Oumou Sangare: Shining wassoulou Star
Oumou Sangare was born on February 25, 1968 in Bamako, the capital city of Mali. Her mother was a singer, who performed at weddings and village dances. Her father took a second wife and abandoned the family when Sangare was young. She began singing in local talent competitions to help her mother pay the bills, and by age sixteen, was a touring musician.
Oumou Sangare recorded her first album, called Moussoulou in 1989, and it became a hit throughout Africa. This success led to her being signed with an international record label, World Circuit Records, and ultimately to international renown. She has since recorded four more albums, all of which have been critically acclaimed throughout the world, leading her to become an unofficial ambassador for Wassoulou music and a major force in African feminism.
Wassoulou is a geographical region (not, as is occasionally misreported, an ethnic group) of Southern Mali, Western Guinea, and Northern Cote d’Ivoire. Wassoulou music is primarily performed by female singers who are accompanied by drums, harp (either kora or related instruments), and souk (a two-stringed fiddle). Lyrics often tackle women’s issues, such as marriage, motherhood, and the challenges of living in a patriarchal society.

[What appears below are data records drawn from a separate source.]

Machine-learning estimates for known or invented materials (not simulated directly):

formula & symmetry & system & functional & remark & E$_{vac}$ − E$_{VBM}$ [eV] \\
\hline
hexagonal ordered K$_{0.5}$Na$_{0.5}$O & P6$_3$/mmc & (10$\bar{1}$1)-oriented surface & ML-r2SCAN meta-GGA & - & 2.01 \\
tetragonal CaSn$_2$S$_3$ & I4/mmm & (114)-oriented surface & ML-r2SCAN+rVV10 & - & 4.14 \\
tetragonal Rb$_8$Nb$_6$O$_{19}$ & I4/m & (101)-oriented surface & ML-r2SCAN meta-GGA & - & 5.20 \\
cubic Tl$_2$Sb$_2$(SO$_4$)$_3$ & P2$_1$3 & (100)-oriented surface & ML-r2SCAN meta-GGA & - & 6.83 \\
LiGdH2O & Pnma & (102) surface & ML-r2SCAN meta-GGA & - & 4.76 \\
Nd2NiGeO6 & P21/c & (11-1) surface & ML-r2SCAN meta-GGA & 4f levels left out & 5.45 \\
PbZrO4 & Pc & (11-1) surface & ML-r2SCAN meta-GGA & - & 6.94 \\
Sr2Zn2O2SeS & P3m1 & (0001) surface & ML-r2SCAN meta-GGA & - & 5.47 \\
monoclinic Sr$_2$PrSbO$_6$ & P2$_1$/c & (011)-oriented surface & ML-r2SCAN meta-GGA & 4f levels left out & 4.10 \\
Rb2Bi2V2WO12 & C2/c & (33-1) surface & ML-DFT (PBEsol) & - & 6.17 \\
monoclinic Sn$_2$Te$_7$Mo$_2$Se & P2$_1$ & (001)-oriented surface & ML-r2SCAN meta-GGA & - & 5.00 \\
CaCd3In2Ag2S8 & C2/c & (001) surface & ML-r2SCAN+rVV10 & - & 5.76 \\
rhombohedral Sr$_2$GeTeO$_6$ & R$\bar{3}$ & (0001)-oriented surface & ML-r2SCAN meta-GGA & - & 3.89 \\
AsPSe3 & P21/c & (010) surface & ML-r2SCAN+D4 & - & 5.63 \\
Sb2TeS5 & P21/m & (610) surface & ML-r2SCAN+rVV10 & - & 5.68 \\
cubic CaBe$_4$Se$_5$ & P2$_1$3 & (110)-oriented surface & ML-r2SCAN+rVV10 & - & 5.90 \\
hexagonal NI$_3$ & P6$_3$/m & (0001)-oriented surface & ML-r2SCAN+rVV10 & - & 6.16 \\
trigonal CdGeTeO$_6$ & P312 & (11$\bar{2}$2)-oriented surface & ML-r2SCAN+rVV10 & - & 7.52 \\
orthorhombic Ba$_3$WN$_4$ & Pbca & (021)-oriented surface & ML-r2SCAN meta-GGA & - & 2.25 \\
CaGe2O5 & Cmce & (001) surface & ML-r2SCAN meta-GGA & - & 5.85 \\
tetragonal calcium orthogermanate (Ca$_2$GeO$_4$) & P$\bar{4}$2m & (101)-oriented surface & ML-r2SCAN meta-GGA & - & 5.21 \\
monoclinic NiGeO$_2$ & P2$_1$/c & (110)-oriented surface & ML-r2SCAN meta-GGA & - & 5.46 \\
KCdAl2As3 & Ama2 & (010) surface & ML-r2SCAN meta-GGA & - & 3.98 \\
orthorhombic Sc$_2$InSbS$_6$ & Fdd2 & (100)-oriented surface & ML-r2SCAN+rVV10 & - & 5.79 \\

Oumou Sangare’s music is strongly feminist, and frequently discusses the issues of marital choice and consent for African women, as well as the difficult topic of polygamy. She is a strong anti-FGM activist, and uses her fame to promote her strong views on women’s basic human rights.
Awards and Honors:
Oumou Sangare was made a commander of the Arts and Letters of the Republic of France in 1998, won the UNESCO music prize in 2001, and was named an official ambassador of the Food and Agriculture Organization of the United Nations in 2003. In addition, her 1993 album Ko Sira won the European award for “World Music Album of the Year.”
Notorious for her abundant energy, Oumou Sangare has somehow found the time to take up a number of side projects in the business world. She owns a hotel in Bamako as well as a large farm north of the city, and has partnered with a Chinese automobile company to create a car called the “Oum Sang.”